Xinyi Sheng


Topic
Enhancing Control Reliability in Reinforcement Learning
Many reinforcement learning (RL) systems are designed to maximize average performance — but in real-world settings, what happens in a single run matters more than theoretical average. A simple example: if an agent repeatedly invests based on a coin toss, the average outcome may look good on paper, but in reality, most runs end in failure. This highlights a major gap between expected results and actual outcomes, especially in complex, uncertain environments. We need learning systems that are reliable, not just in theory, but in every run.
We propose a new way to train RL agents that shifts the focus from just optimizing the expected return to also considering long-term, trajectory-level performance. Our method estimates a “time-average growth rate” directly from what the agent experiences, without needing a model of the environment. It works as a simple add-on to standard RL methods and requires no extra complexity.

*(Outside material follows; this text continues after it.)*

Output of a DFT surrogate for known or invented materials

| formula | space group | system | functional | ionization potential (IP) [eV] |
|---|---|---|---|---|
| NiGa2SnO6(01-18) surface | R3 | from the bulk band edges | ML-r²SCAN+U | 7.6 |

This approach leads to more reliable and stable behavior, especially in noisy or unpredictable environments. It aligns learning with how systems actually behave over time, not just on average. The method is easy to integrate into existing RL frameworks, with no need for additional modeling or assumptions.
Other techniques that improve reliability often need detailed knowledge of the environment or are limited to very specific types of problems. Our method is general, flexible, and works directly from data, which makes it a practical and scalable solution for real-world control systems.